Work required: The answer must repeat each line of the material exactly.

Dataset content:
╔══

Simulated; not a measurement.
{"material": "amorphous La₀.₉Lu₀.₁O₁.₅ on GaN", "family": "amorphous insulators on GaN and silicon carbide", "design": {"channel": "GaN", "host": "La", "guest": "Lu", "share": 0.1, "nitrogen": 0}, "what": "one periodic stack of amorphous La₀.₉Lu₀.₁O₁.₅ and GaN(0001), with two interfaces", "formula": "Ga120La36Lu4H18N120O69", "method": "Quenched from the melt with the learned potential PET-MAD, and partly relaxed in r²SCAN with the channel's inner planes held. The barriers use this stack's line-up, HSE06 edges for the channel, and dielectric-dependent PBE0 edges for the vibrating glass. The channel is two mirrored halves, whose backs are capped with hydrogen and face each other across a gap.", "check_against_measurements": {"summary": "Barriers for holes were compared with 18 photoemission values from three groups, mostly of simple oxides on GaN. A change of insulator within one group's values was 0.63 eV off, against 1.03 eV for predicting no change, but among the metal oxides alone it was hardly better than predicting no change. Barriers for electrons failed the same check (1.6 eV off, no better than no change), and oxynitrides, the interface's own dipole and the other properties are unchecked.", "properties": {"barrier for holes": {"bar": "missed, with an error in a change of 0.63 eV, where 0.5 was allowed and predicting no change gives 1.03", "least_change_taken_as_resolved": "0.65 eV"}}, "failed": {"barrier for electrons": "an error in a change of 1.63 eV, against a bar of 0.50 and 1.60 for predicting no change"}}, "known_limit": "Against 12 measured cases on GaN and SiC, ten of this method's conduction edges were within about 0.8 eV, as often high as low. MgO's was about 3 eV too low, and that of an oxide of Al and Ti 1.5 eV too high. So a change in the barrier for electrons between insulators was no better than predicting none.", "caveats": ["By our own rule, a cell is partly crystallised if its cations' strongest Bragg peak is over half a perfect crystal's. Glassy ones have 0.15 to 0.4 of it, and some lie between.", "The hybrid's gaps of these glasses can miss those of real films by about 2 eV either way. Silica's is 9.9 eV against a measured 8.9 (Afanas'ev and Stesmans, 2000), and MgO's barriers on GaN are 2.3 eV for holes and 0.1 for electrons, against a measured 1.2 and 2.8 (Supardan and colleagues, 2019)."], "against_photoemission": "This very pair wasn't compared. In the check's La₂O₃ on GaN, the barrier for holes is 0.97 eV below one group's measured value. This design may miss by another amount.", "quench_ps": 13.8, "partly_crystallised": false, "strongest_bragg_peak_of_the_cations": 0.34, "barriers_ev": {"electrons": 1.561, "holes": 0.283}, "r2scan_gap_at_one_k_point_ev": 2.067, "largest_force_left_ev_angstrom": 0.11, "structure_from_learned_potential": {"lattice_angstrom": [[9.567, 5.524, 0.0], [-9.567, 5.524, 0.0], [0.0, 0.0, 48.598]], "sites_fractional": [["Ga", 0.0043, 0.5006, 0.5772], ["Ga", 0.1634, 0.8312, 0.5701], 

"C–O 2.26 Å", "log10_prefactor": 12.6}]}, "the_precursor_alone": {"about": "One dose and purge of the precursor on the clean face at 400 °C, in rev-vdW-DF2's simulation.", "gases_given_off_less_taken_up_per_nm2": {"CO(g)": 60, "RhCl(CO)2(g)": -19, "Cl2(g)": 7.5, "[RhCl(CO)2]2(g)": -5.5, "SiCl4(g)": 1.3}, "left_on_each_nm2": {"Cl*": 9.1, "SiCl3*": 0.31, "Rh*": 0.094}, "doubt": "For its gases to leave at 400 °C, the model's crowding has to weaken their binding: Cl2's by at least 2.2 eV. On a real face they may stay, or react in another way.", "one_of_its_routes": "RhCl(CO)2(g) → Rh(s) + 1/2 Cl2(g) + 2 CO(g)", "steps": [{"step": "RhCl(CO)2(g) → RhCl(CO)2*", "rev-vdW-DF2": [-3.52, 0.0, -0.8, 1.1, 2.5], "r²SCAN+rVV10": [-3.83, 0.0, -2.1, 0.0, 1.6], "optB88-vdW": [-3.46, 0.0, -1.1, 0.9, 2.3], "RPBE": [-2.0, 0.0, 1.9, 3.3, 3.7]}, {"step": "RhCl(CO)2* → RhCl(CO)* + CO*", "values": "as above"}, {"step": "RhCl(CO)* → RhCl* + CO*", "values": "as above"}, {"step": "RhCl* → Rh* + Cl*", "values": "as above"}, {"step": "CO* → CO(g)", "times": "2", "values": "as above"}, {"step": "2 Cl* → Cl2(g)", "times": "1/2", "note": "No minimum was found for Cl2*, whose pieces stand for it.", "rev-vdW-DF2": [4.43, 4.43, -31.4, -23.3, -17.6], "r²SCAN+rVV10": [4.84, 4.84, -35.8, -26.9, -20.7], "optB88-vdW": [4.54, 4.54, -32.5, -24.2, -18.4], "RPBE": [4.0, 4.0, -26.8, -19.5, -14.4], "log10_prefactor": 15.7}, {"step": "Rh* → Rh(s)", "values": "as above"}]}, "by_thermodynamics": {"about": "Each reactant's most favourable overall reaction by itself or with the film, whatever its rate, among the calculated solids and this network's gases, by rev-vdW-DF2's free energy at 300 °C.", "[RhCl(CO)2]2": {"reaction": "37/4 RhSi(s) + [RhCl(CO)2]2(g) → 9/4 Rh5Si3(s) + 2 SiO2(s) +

╚══

Output for this exercise:
Simulated; not a measurement.
{"material": "amorphous La₀.₉Lu₀.₁O₁.₅ on GaN", "family": "amorphous insulators on GaN and silicon carbide", "design": {"channel": "GaN", "host": "La", "guest": "Lu", "share": 0.1, "nitrogen": 0}, "what": "one periodic stack of amorphous La₀.₉Lu₀.₁O₁.₅ and GaN(0001), with two interfaces", "formula": "Ga120La36Lu4H18N120O69", "method": "Quenched from the melt with the learned potential PET-MAD, and partly relaxed in r²SCAN with the channel's inner planes held. The barriers use this stack's line-up, HSE06 edges for the channel, and dielectric-dependent PBE0 edges for the vibrating glass. The channel is two mirrored halves, whose backs are capped with hydrogen and face each other across a gap.", "check_against_measurements": {"summary": "Barriers for holes were compared with 18 photoemission values from three groups, mostly of simple oxides on GaN. A change of insulator within one group's values was 0.63 eV off, against 1.03 eV for predicting no change, but among the metal oxides alone it was hardly better than predicting no change. Barriers for electrons failed the same check (1.6 eV off, no better than no change), and oxynitrides, the interface's own dipole and the other properties are unchecked.", "properties": {"barrier for holes": {"bar": "missed, with an error in a change of 0.63 eV, where 0.5 was allowed and predicting no change gives 1.03", "least_change_taken_as_resolved": "0.65 eV"}}, "failed": {"barrier for electrons": "an error in a change of 1.63 eV, against a bar of 0.50 and 1.60 for predicting no change"}}, "known_limit": "Against 12 measured cases on GaN and SiC, ten of this method's conduction edges were within about 0.8 eV, as often high as low. MgO's was about 3 eV too low, and that of an oxide of Al and Ti 1.5 eV too high. So a change in the barrier for electrons between insulators was no better than predicting none.", "caveats": ["By our own rule, a cell is partly crystallised if its cations' strongest Bragg peak is over half a perfect crystal's. Glassy ones have 0.15 to 0.4 of it, and some lie between.", "The hybrid's gaps of these glasses can miss those of real films by about 2 eV either way. Silica's is 9.9 eV against a measured 8.9 (Afanas'ev and Stesmans, 2000), and MgO's barriers on GaN are 2.3 eV for holes and 0.1 for electrons, against a measured 1.2 and 2.8 (Supardan and colleagues, 2019)."], "against_photoemission": "This very pair wasn't compared. In the check's La₂O₃ on GaN, the barrier for holes is 0.97 eV below one group's measured value. This design may miss by another amount.", "quench_ps": 13.8, "partly_crystallised": false, "strongest_bragg_peak_of_the_cations": 0.34, "barriers_ev": {"electrons": 1.561, "holes": 0.283}, "r2scan_gap_at_one_k_point_ev": 2.067, "largest_force_left_ev_angstrom": 0.11, "structure_from_learned_potential": {"lattice_angstrom": [[9.567, 5.524, 0.0], [-9.567, 5.524, 0.0], [0.0, 0.0, 48.598]], "sites_fractional": [["Ga", 0.0043, 0.5006, 0.5772], ["Ga", 0.1634, 0.8312, 0.5701], 

"C–O 2.26 Å", "log10_prefactor": 12.6}]}, "the_precursor_alone": {"about": "One dose and purge of the precursor on the clean face at 400 °C, in rev-vdW-DF2's simulation.", "gases_given_off_less_taken_up_per_nm2": {"CO(g)": 60, "RhCl(CO)2(g)": -19, "Cl2(g)": 7.5, "[RhCl(CO)2]2(g)": -5.5, "SiCl4(g)": 1.3}, "left_on_each_nm2": {"Cl*": 9.1, "SiCl3*": 0.31, "Rh*": 0.094}, "doubt": "For its gases to leave at 400 °C, the model's crowding has to weaken their binding: Cl2's by at least 2.2 eV. On a real face they may stay, or react in another way.", "one_of_its_routes": "RhCl(CO)2(g) → Rh(s) + 1/2 Cl2(g) + 2 CO(g)", "steps": [{"step": "RhCl(CO)2(g) → RhCl(CO)2*", "rev-vdW-DF2": [-3.52, 0.0, -0.8, 1.1, 2.5], "r²SCAN+rVV10": [-3.83, 0.0, -2.1, 0.0, 1.6], "optB88-vdW": [-3.46, 0.0, -1.1, 0.9, 2.3], "RPBE": [-2.0, 0.0, 1.9, 3.3, 3.7]}, {"step": "RhCl(CO)2* → RhCl(CO)* + CO*", "values": "as above"}, {"step": "RhCl(CO)* → RhCl* + CO*", "values": "as above"}, {"step": "RhCl* → Rh* + Cl*", "values": "as above"}, {"step": "CO* → CO(g)", "times": "2", "values": "as above"}, {"step": "2 Cl* → Cl2(g)", "times": "1/2", "note": "No minimum was found for Cl2*, whose pieces stand for it.", "rev-vdW-DF2": [4.43, 4.43, -31.4, -23.3, -17.6], "r²SCAN+rVV10": [4.84, 4.84, -35.8, -26.9, -20.7], "optB88-vdW": [4.54, 4.54, -32.5, -24.2, -18.4], "RPBE": [4.0, 4.0, -26.8, -19.5, -14.4], "log10_prefactor": 15.7}, {"step": "Rh* → Rh(s)", "values": "as above"}]}, "by_thermodynamics": {"about": "Each reactant's most favourable overall reaction by itself or with the film, whatever its rate, among the calculated solids and this network's gases, by rev-vdW-DF2's free energy at 300 °C.", "[RhCl(CO)2]2": {"reaction": "37/4 RhSi(s) + [RhCl(CO)2]2(g) → 9/4 Rh5Si3(s) + 2 SiO2(s) +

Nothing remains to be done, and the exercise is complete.